BT agrees £13bn funding plan to plug pension scheme deficit
BT is set to plug its £11.3bn (€12.8bn) pension scheme deficit with a £4.5bn payment spread over three years, as part of its overall recovery plan for the BT Pension Scheme (BTPS).
The UK telecoms group will pay in £2.1bn over three years to 31 March 2020 in addition to a further £2bn contribution to be funded by a bond issuance.
In addition to a further £400m transfer to the scheme for the financial year 2020-21, the overall total will be paid by 30 June 2020 when the next actuarial valuation is due.
The goal was to meet the deficit within the next 13 years, BT said. From 1 April 2020, the company will make additional annual payments of £900m into the scheme for the next 10 years.
In total, the company stands to pay more than £13bn into the scheme by 2030 – an increase of more than £5.5bn on the last recovery plan, agreed following the scheme’s 2014 valuation.
Paul Spencer, chairman of BTPS’ trustee board, said: “The substantial contributions agreed with BT in the near term, together with ongoing developments in the scheme’s investment strategy, are expected to lead to a material improvement in the stability of the scheme’s funding position.”
The underlying investment strategy of the fund is set to shift in order to lower “the level of investment risk in the scheme, as well as continuing to de-risk in the future”, BT said.
It said that 15% of its assets had already been moved away from growth holdings to lower-risk investments, such as bonds. This provided “a substantial reduction in risk for the scheme and BT”, the company said.
For many in the industry, however, the headline figure of £4.5bn towards the overall deficit was the main factor.
“The quantum is always welcome,” said Richard Farr, managing director at Lincoln Pensions. “Clearly it is a large quantum because the scheme itself is very large.”
“It is a welcome development and others should follow [BT’s] example,” he added.
Hybrid scheme plans confirmed
The telecoms group also confirmed plans to launch a “hybrid pension”, which – while technically not a collective defined contribution plan – would be similar in make-up, comprising elements of both defined benefit (DB) and defined contribution (DC) schemes.
According to details released by BT, under the auspices of the new scheme members would be able to build up a defined benefit pension on up to a certain salary threshold.
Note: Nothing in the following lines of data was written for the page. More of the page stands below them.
Calculated properties

Fr2LuAgI2Br4 (I4/mmm) was studied in GGA-PBEsol (remark: doubtful: the cell and its end members may not have kept one structure), where its ΔH_mix relative to Fr2LuAgBr6 (Fm-3m) and Fr2LuAgI6 (Fm-3m) equals 5.485 meV/atom.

We ran DFT (r2SCAN) on the (0001) Ga2Mn2Si surface (space group P-3m1) (film thickness 5.0 Å) and found that its E_surf is 1.42 J/m2.

When the (101) surface of Rh3Si (space group I4/mcm) (6.5 Å film) is calculated with HSEsol (remark: doubtful: it includes the strain energy of another functional's geometry), the E_surf is 2.35 J/m2.

When the (11-20) Li2N2U surface (space group P-3m1) (film thickness 3.4 Å) is calculated with DFT (PBEsol), the E_surf is 1.17 J/m2.

When the (100) CNNb2 surface (space group Imm2) (film thickness 6.0 Å) is calculated with DFT (PBEsol), the E_surf is 3.03 J/m2.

monoclinic ZrNa2S3 (space group C2/m), temperature: 300, mass of: Na, mass: 39.1 | Boltzmann equation in r2SCAN, with Na's mass set to 39.1 | average lattice thermal conductivity at 300 K (BTE, r2SCAN) with the atomic mass of one element changed 2.08 W/m·K | r2SCAN Boltzmann-transport lattice thermal conductivity κ_l along the best-conducting direction at 300 K after mass substitution on one element 2.53 W/m·K | minimum over directions of the lattice thermal conductivity κ_l at 300 K from r2SCAN Boltzmann transport with mass substitution on one element 1.57 W/m·K | ratio of κ_ph along the most conductive direction to that along the least conductive at 300 K with one element assigned a different mass (Boltzmann transport, r²SCAN meta-GGA) 1.61 | mean phonon thermal conductivity of the isotopically pure crystal at 300 K from the Boltzmann transport equation in r2SCAN, with the mass of one element altered 2.08 W/m·K | r²SCAN BTE mode-averaged phonon linewidth normalized by frequency at 300 K with mass substitution on one element 3.30 %
olivine-type SnCa2S4, temperature: 300, mass of: Ca, mass: 24.3 | Boltzmann equation in r2SCAN, with Ca's mass set to 24.3 | average lattice thermal conductivity at 300 K (BTE, r2SCAN) with the atomic mass of one element changed 3.98 W/m·K | r2SCAN Boltzmann-transport lattice thermal conductivity κ_l along the best-conducting direction at 300 K after mass substitution on one element 4.76 W/m·K | minimum over directions of the lattice thermal conductivity κ_l at 300 K from r2SCAN Boltzmann transport with mass substitution on one element 3.06 W/m·K | ratio of κ_ph along the most conductive direction to that along the least conductive at 300 K with one element assigned a different mass (Boltzmann transport, r²SCAN meta-GGA) 1.56 | mean phonon thermal conductivity of the isotopically pure crystal at 300 K from the Boltzmann transport equation in r2SCAN, with the mass of one element altered 4.05 W/m·K | r²SCAN BTE mode-averaged phonon linewidth normalized by frequency at 300 K with mass substitution on one element 1.52 %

Simulation summary

According to PBEsol, NaTiNBr [R3m] (-1% biaxial strain in the (11-20) plane) has a perpendicular strain ε_⊥ along the (11-20) normal of 0.431 %.
At the PBE level, Ti2Al3C4 [P63/mmc] (-0.5% biaxial strain in the (11-20) plane) shows a perpendicular strain ε_⊥ along the (11-20) normal of 0.283 %.
According to PBEsol, Sn5GeSi4 [R3m] (-2% biaxial strain in the (11-20) plane) has a perpendicular strain ε_⊥ along the (11-20) normal of 1.897 %.
According to PBE, HfCoGe2Si2 [R3m] (-2% biaxial strain in the (11-20) plane) has a perpendicular strain ε_⊥ along the (11-20) normal of 1.881 %.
[r2SCAN] HoZnIn in P63/mmc, (10-12) surface: surface energy σ = 1.01 J/m²
[r2SCAN] Ga2Nb3 (3 1 0) surface in P4/mbm: surface energy σ = 2.40 J/m²
[r2SCAN] La2SnO5 in Pnma, (012) surface: surface energy σ = 1.01 J/m²
[r2SCAN+rVV10] C2SO4F4 (2 1 -2) surface in P21/c: surface energy σ = 0.12 J/m²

Anything over that limit would trigger a contribution from BT into a DC pot, the company said.
BT’s plans for a hybrid pension drew particular praise from the Communication Workers Union (CWU), one of the unions representing employees of the telecoms group. CWU said it was clear that it was “the right thing to do to reach a deal with BT over the future of its defined benefit scheme”.
Andy Kerr, deputy general secretary of telecoms and financial services at CWU, said: “We feel the size of the pension deficit has vindicated our decision to reach an agreement on the pension scheme which will provide an innovative hybrid scheme with part defined benefit and part defined contribution for our members, lessening future risk for employees.”
Unions including CWU and Prospect worked to secure improvements to BT’s DC scheme as well as pay increases. The hybrid scheme plans were initially announced in March, with the aim of closing parts of the DB scheme at the end of this month.
BTPS is the largest single-employer DB scheme in the UK with £49.1bn of assets as of the end of June 2017. However, it has long been struggling with a deficit that has grown by more than half in three years.
Last year it attempted to switch its inflation measure to reduce the size of future inflation-linked benefit increases, but despite support from the trustees it was rejected by the UK’s High Court in January.
Last month BTPS agreed to sell a 60% stake in its wholly owned asset manager, Hermes, to US group Federated Investors, raising £246m.
In January, BTPS announced that its chief executive Eileen Haughey would step down following the completion of the valuation.